The UK Film Council, which helped in funding The Rising: Ballad of Mangal Pandey, have come under attack for the historical inaccuracies that the film is allegedly littered with. The Telegraph reports:
The £6.5 million production, which is largely in English and which opened across Britain on Friday, accuses the [British East India] company of murdering civilians to further its interests and of flouting the Empire-wide ban on slavery.

In one scene an officer is shown bidding for a slave girl who is sent to a brothel for the exclusive use of British officers. Later, a fellow officer orders the destruction of a village and its defenceless inhabitants after they refuse to set aside land for opium production.

Saul David, the author of the acclaimed The Indian Mutiny: 1857, attacked the depictions as fabrication.

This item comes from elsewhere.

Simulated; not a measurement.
{"formula": "Pd9AgBi2", "space_group": "P4/mmm", "property": "optical response and colour of a metal", "method": {"name": "r²SCAN", "program": "dft", "known_error": "In our tests on 21 metals, its reflectance near 633 nm missed the measured one by 4 percentage points in the median, but by 19 to 28 in copper, TiN and AuAl₂, and in an earlier test by 38 in VN."}, "notes": ["The spectrum is that of independent particles, without local fields or spin–orbit coupling. The free electrons' damping isn't calculated, but taken as 0.1 eV. The transitions between bands are smeared by 0.1 eV, and their lifetimes, which would smooth peaks and dips, are left out.", "A reflectance is a flat surface's at normal incidence, and the colour is that of its mirror reflection in daylight. They and ε are means over polarisations. The film is free-standing and has that mean ε, and the sunlight is AM1.5G. The sphere is far smaller than the wavelength, and a value for a range is a mean over photon energy.", "The lowest plasmon is taken as the first energy at which ε₁ rises through zero with an ε₂ under 2, or under 5 if that zero is sharp."], "values": {"unscreened_plasma_energy_of_free_electrons_eV": 2.78, "least_unscreened_plasma_energy_over_polarisations_eV": 2.7, "polarisation_of_plasmon_and_onset": "none, as they are those of the mean ε", "lowest_plasmon_eV": null, "interband_onset_eV": null, "reflectance_percent": {"450 nm": 62, "550 nm": 67, "633 nm": 66, "650 nm": 66}, "permittivity_at_633_nm": {"ε1": -8.3, "ε2": 30}, "interband_ε2": {"0.5 eV": 54, "0.75 eV": 52, "1 eV": 67, "1.25 eV": 57, "1.5 eV": 44, "2 eV": 29, "3 eV": 12, "5 eV": 5.9}, "plasmonic_quality_−ε1/ε2_at_633_nm": 0.28, "colour_CIELAB": {"L*": 85, "a*": -2, "b*": 3, "C*": 4}, "sunlight_absorbed_by_an_opaque_piece_percent": 34, "daylight_through_a_10_nm_film_percent": 16, "width_of_hyperbolic_range_eV": 0.0, "absorption_of_a_small_sphere_in_water_um2_per_um3": {"400 to 700 nm": 14, "700 to 1350 nm": 3.0}, "mean_interband_ε2_from_800_to_2500_nm": 56}, "structure": {"cell": {"a": 4.054, "c": 12.132}, "sites": [["Pd", "1a", 0, 0, 0], ["Pd", "2e", 0, 0.5, 0.5], ["Pd", "2g", 0, 0, 0.3356], ["Pd", "4i", 0, 0.5, 0.1608], ["Ag", "1c", 0.5, 0.5, 0], ["Bi", "2h", 0.5, 0.5, 0.3219]], "relaxed_in": "r²SCAN", "starting_structure": "a calculated one from the Alexandria database"}, "ground_state": {"method": "r²SCAN", "program": "dft", "energy_above_hull_meV_per_atom": 8, "magnetic_order": "none"}, "notes_on_the_results": {"notes": ["The free electrons' plasma energy is 2.78 eV (2.8 across c and 2.7 along c). The mean ε₁ first rises through zero at 0.29 eV, but with an ε₂ of 81 that is too damped to count as a plasmon. The mean ε has no plasmon up to 24 eV.", "Up to 8 eV, the mean ε₂ of the transitions between bands has a local peak of 67 at 1.0 eV. It is already over 1 at 0.3 eV, the lowest energy that is looked at, so no onset is given.", "At 633 nm, depending on the polarisation, it reflects 64% across c and 69% along c, a contrast of 6 points by the unrounded values.", "The absorption of a small sphere of it in water has no strong, clear peak between 0.5 and 5 eV, but rises to 82 μm² per μm³ by 5 eV. The sphere's plasmon needs ε₁ near −3.5 and a small ε₂.", "From 1.20 eV to 1.32 eV, ε₁ is negative for one polarisation and positive for another, and that is the widest of several such stretches. But to count as hyperbolic it has to be larger in size than ε₂ in both, and no such range is 0.05 eV wide. Within that stretch it comes nearest at 1.26 eV, where ε is −3.8 + 53i across c and 4.9 + 65i along c."]}, "run_times": {"this_property": ["r²SCAN single point with independent-particle optics (12 atoms, 288 k-points, 211 bands, k·p interpolation between the k-points): 3.1 min on 4 vCPUs (AMD EPYC)."]}}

"I am no apologist for the British East India Company but I have never come across any evidence which supports either of these assertions," he said. "It is nonsense. Of course a certain amount of criticism is justified but this sounds like vilification of the British just for the sake of it."
There is controversy over how the mutiny began as well. The report continues:
Mr David is scathing about the film's central claim that the bloody events of 1857 were sparked by the company's insistence that Muslim and Hindu sepoys used bullet casings covered in beef and pork fat.

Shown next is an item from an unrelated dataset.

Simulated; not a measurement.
{"formula": "AuTa2Se6", "space_group": "C2/m", "property": "plasma frequency and Fermi velocity", "method": {"name": "r²SCAN+rVV10", "program": "The DFT code and BoltzTraP2 26.3.1", "known_error": "In our tests on 28 metals, its plasma frequencies missed the measured ones by 13% in the median and were mostly too high, most of all in the magnets Fe and FeSn, at 1.7 and 2.6 times the measured."}, "notes": ["BoltzTraP2 interpolated the bands from 760 irreducible k-points. The sums over the Fermi surface are at 300 K, without spin–orbit coupling. The plasma frequency is Drude's, unscreened. All electrons are taken to have one mean free path λ, which isn't calculated. Correlations that make electrons heavier are left out."], "values": {"plasma_frequency_eV": 2.01, "rms_fermi_velocity_1e5_m_per_s": 3.43, "resistivity_times_mean_free_path_1e-16_ohm_m2": 48.3, "lowest_plasma_frequency_eV": 0.68, "highest_plasma_frequency_eV": 3.19, "resistivity_times_mean_free_path_along_best_axis_1e-16_ohm_m2": 20.7, "resistivity_times_mean_free_path_along_worst_axis_1e-16_ohm_m2": 284}, "structure": {"cell": {"a": 12.614, "b": 3.419, "c": 10.57, "beta": 115.99}, "sites": [["Au", "2a", 0, 0, 0], ["Ta", "4i", 0.3162, 0, 0.7063], ["Se", "4i", 0.0124, 0, 0.2444], ["Se", "4i", 0.2226, 0, 0.1322], ["Se", "4i", 0.3407, 0, 0.4594]], "relaxed_in": "r²SCAN+rVV10", "starting_structure": "a calculated one from the Alexandria database"}, "ground_state": {"method": "r²SCAN+rVV10", "program": "dft", "energy_above_hull_meV_per_atom": 19, "magnetic_order": "none"}, "notes_on_the_results": {"notes": ["The plasma frequency is 3.19 eV along b, 1.25 at 6° from [101] and 0.68 at 6° from [10−1], with a root mean square of 2.01. On their own k-mesh, these sums have 0.30 states per eV and atom at the Fermi level.", "The resistivity times λ is 20.7 × 10⁻¹⁶ Ω m² along b, 97.5 at 2° from [101] and 284 at 13° from [10−1], with a harmonic mean of 48.3."]}, "run_times": {"this_property": ["r²SCAN+rVV10 single point with band energies, 5 runs (9 atoms, 225 k-points): from 10 s (bands at 111 k-points) to 23 s (bands at 760 k-points) on 16 vCPUs, summing to 88 s.", "BoltzTraP2, band interpolation and Boltzmann transport, 3 runs (9 atoms, 3 bands): from 2 s (111 irreducible k-points) to 5 s (760 irreducible k-points) on 4 vCPUs (Intel Xeon), summing to 9 s.", "Together these used 24 vCPU-minutes."]}}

The historian says many sepoys who took part in the uprising wrongly assumed that they were being asked to use casings that contravened their religious beliefs. In reality, he insists, the company withdrew the cartridges in the light of the concerns and did not issue them to a single sepoy.

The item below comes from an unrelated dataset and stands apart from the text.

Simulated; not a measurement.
{"formula": "Ca6Pd5Au", "space_group": "Immm", "property": "Mössbauer parameters", "of": {"nucleus": "197Au"}, "method": {"name": "r²SCAN", "program": "dft", "known_error": "In our tests on ten salts, and no alloy, its splittings missed the measured ones by 0.4 mm/s on average, and by as much where they were small."}, "notes": ["The parameters are for atoms at rest. They are calculated with harder PAW data than usual. Velocities are for the γ ray of 77.3 keV.", "Spin–orbit coupling is left out, which can move the gradients at and beside Au. In our tests it moved some heavy elements' by next to nothing, and Bi's in Bi₂Se₃ by over half.", "The line was fitted to shifts from −1.47 to +2.45 mm/s, so one outside that range may be further off."], "caution": "Some of these results are doubtful; see the notes after them.", "values": {"sites": {"Au": {"isomer_shift_mm_per_s": null, "quadrupole_splitting_mm_per_s": null}}}, "structure": {"cell": {"a": 4.968, "b": 7.077, "c": 14.9}, "sites": [["Ca", "4g", 0, 0.2459, 0], ["Ca", "8l", 0, 0.252, 0.3313], ["Pd", "2b", 0, 0.5, 0.5], ["Pd", "4i", 0, 0, 0.1662], ["Pd", "4j", 0.5, 0, 0.3334], ["Au", "2c", 0.5, 0.5, 0]], "relaxed_in": "r²SCAN", "starting_structure": "a calculated one from the Alexandria database"}, "ground_state": {"method": "r²SCAN", "program": "dft", "energy_above_hull_meV_per_atom": 14, "magnetic_order": "none"}, "notes_on_the_results": {"notes": ["At Au the isomer shift comes out as +7.19 mm/s.", "At Au the quadrupole splitting comes out as 0.30 mm/s in size. That isn't given as a value, since a coarser mesh of k-points changes it by 0.16 mm/s.", "The isomer shift is against a source in Pt, from the density at the nucleus by a straight line that is fitted to the measured shifts of 12 sites. It misses those by nearly a fifth of their range, so the shift isn't given as a value."]}, "run_times": {"this_property": ["r²SCAN single point with electric field gradients (12 atoms, 960 k-points, 800 eV cutoff): 65 s on 16 vCPUs (AMD EPYC).", "r²SCAN single point with electric field gradients (12 atoms, 320 k-points, 800 eV cutoff): 84 s on 4 vCPUs (AMD EPYC).", "Together these used 23 vCPU-minutes."]}}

The film's version of events is rather different. Not only are the bullets issued but an officer threatens to slaughter reluctant sepoys with a cannon unless they agree to use them.
I quite agree with the criticism. A certain amount of liberty can be taken with a historical film, but not to the extent of manufacturing so much history, and jingoistic and ludicrous scenes like that cannon sequence. The reason the film-makers do this is because of the anti-globalisation stance Bobby Bedi, the film's producer, articulates at the end of the article. He says:
We live in a world where some companies try to exert as much influence over the world as possible and the film should be seen in that context. The idea of the slave trade being used to staff brothels is conjecture on our part.
Naturally such a juvenile stance can be backed only by conjecture, not facts. The film's naive political agenda was articulated by Aamir Khan as well, in a recent interview to Time Out in which he said:
The script questions the right of any superpower to move into another civilisation and control and loot it economically and socially try and change its norms. Which is also what's happening today, that's what America is doing all over the world. [...] I felt, arre, this happened in 1857 in India, it's happening today in Iraq and Afghanistan!
And there, in one casual sentence, he condones the barbaric regimes of the Taliban and Saddam Hussain. (I also find the bit about "this happened in 1857 in India" amusing, because what he shows in the film did not, as it turns out, happen.) Afghanistan is certainly better off since the Americans got there and, far from "loot[ing] it economically", they've spent tonloads of money in that place, just as they have done in Iraq. Aamir's analogies are ludicrous and ignorant.

There are good reasons to criticise the war in Iraq, and many more reasons to condemn imperialism, as indeed it should be condemned. But the makers of this film do those causes a disservice.

Update: Other bloggers weigh in on the subject: Amardeep Singh calls the film "bombastic and over-the-top" while Arun Simha calls it "a bhel-puri that is laughable". Hmmm.